* _Task brief_: Transcribe only the lines of the listing below from the one holding "HSE06 hybrid DFT" through the one holding "r2SCAN meta-GGA predicts that ZnRhSnS4", inclusive, without any change.
━━ Data records
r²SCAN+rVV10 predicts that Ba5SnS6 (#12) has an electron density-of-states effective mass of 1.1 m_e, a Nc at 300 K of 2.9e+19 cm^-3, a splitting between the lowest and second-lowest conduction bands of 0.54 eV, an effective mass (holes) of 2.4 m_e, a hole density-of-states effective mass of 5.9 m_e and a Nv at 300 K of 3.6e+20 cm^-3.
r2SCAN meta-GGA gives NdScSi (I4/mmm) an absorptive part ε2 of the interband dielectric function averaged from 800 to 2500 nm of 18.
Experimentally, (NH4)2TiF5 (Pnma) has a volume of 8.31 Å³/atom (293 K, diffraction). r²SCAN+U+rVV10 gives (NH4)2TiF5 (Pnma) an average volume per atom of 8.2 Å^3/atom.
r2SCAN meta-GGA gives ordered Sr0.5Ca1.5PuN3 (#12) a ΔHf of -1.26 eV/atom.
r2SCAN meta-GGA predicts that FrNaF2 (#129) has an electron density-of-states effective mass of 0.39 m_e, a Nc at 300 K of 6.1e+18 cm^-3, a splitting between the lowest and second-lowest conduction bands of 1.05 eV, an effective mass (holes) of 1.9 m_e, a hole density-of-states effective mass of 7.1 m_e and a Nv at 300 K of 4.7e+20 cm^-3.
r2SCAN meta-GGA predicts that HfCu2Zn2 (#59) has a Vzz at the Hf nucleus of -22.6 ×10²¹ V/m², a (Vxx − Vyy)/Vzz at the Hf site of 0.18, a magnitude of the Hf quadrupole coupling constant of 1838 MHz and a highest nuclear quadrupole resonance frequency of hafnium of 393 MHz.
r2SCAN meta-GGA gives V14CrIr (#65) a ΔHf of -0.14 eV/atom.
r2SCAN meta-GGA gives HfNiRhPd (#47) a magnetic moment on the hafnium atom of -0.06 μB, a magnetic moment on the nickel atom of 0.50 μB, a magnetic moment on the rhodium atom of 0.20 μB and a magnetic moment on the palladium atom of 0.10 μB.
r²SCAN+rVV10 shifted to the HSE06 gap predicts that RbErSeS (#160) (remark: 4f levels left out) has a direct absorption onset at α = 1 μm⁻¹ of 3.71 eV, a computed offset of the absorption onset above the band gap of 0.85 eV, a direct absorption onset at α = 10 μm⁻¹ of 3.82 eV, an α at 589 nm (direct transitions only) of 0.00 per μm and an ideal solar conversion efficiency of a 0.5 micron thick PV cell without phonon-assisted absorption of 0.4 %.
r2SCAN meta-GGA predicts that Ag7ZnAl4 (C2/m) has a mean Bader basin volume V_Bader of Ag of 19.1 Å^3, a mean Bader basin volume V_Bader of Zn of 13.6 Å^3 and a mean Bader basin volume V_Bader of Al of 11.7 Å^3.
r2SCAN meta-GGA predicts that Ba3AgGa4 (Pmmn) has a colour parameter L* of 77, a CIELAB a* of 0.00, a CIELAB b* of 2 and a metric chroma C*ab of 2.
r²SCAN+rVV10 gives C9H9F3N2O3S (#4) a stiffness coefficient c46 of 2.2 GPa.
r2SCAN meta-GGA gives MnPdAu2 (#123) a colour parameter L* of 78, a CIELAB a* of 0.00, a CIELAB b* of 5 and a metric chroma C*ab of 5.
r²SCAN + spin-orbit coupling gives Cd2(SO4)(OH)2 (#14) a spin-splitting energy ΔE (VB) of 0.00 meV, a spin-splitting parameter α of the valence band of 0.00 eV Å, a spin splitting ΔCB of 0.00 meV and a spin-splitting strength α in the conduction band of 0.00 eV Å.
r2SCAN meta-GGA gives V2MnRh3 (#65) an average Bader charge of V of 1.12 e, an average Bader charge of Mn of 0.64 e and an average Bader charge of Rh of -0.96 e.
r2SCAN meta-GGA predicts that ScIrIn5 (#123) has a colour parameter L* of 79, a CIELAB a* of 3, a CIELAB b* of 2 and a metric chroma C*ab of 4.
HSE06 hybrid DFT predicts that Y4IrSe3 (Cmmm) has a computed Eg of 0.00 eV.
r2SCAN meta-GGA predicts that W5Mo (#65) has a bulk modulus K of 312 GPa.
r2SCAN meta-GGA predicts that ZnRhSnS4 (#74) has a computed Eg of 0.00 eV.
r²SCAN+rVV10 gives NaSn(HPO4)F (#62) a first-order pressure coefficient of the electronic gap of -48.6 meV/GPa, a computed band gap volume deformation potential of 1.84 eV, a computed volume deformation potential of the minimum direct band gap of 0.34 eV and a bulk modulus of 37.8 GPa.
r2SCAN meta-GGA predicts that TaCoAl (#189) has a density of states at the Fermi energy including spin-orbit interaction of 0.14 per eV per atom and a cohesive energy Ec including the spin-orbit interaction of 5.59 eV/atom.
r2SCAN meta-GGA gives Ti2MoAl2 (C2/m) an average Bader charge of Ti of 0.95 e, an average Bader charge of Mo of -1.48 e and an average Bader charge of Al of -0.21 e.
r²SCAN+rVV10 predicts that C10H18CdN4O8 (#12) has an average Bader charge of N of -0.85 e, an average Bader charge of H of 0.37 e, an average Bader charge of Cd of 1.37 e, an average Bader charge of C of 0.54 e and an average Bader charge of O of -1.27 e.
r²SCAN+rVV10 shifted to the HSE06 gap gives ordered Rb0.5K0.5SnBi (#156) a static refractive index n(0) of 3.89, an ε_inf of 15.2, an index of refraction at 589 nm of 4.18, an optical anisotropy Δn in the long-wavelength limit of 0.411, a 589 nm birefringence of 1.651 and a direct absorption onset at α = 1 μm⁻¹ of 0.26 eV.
━━━━
* _Reply to the task_:
HSE06 hybrid DFT predicts that Y4IrSe3 (Cmmm) has a computed Eg of 0.00 eV.
r2SCAN meta-GGA predicts that W5Mo (#65) has a bulk modulus K of 312 GPa.
r2SCAN meta-GGA predicts that ZnRhSnS4 (#74) has a computed Eg of 0.00 eV.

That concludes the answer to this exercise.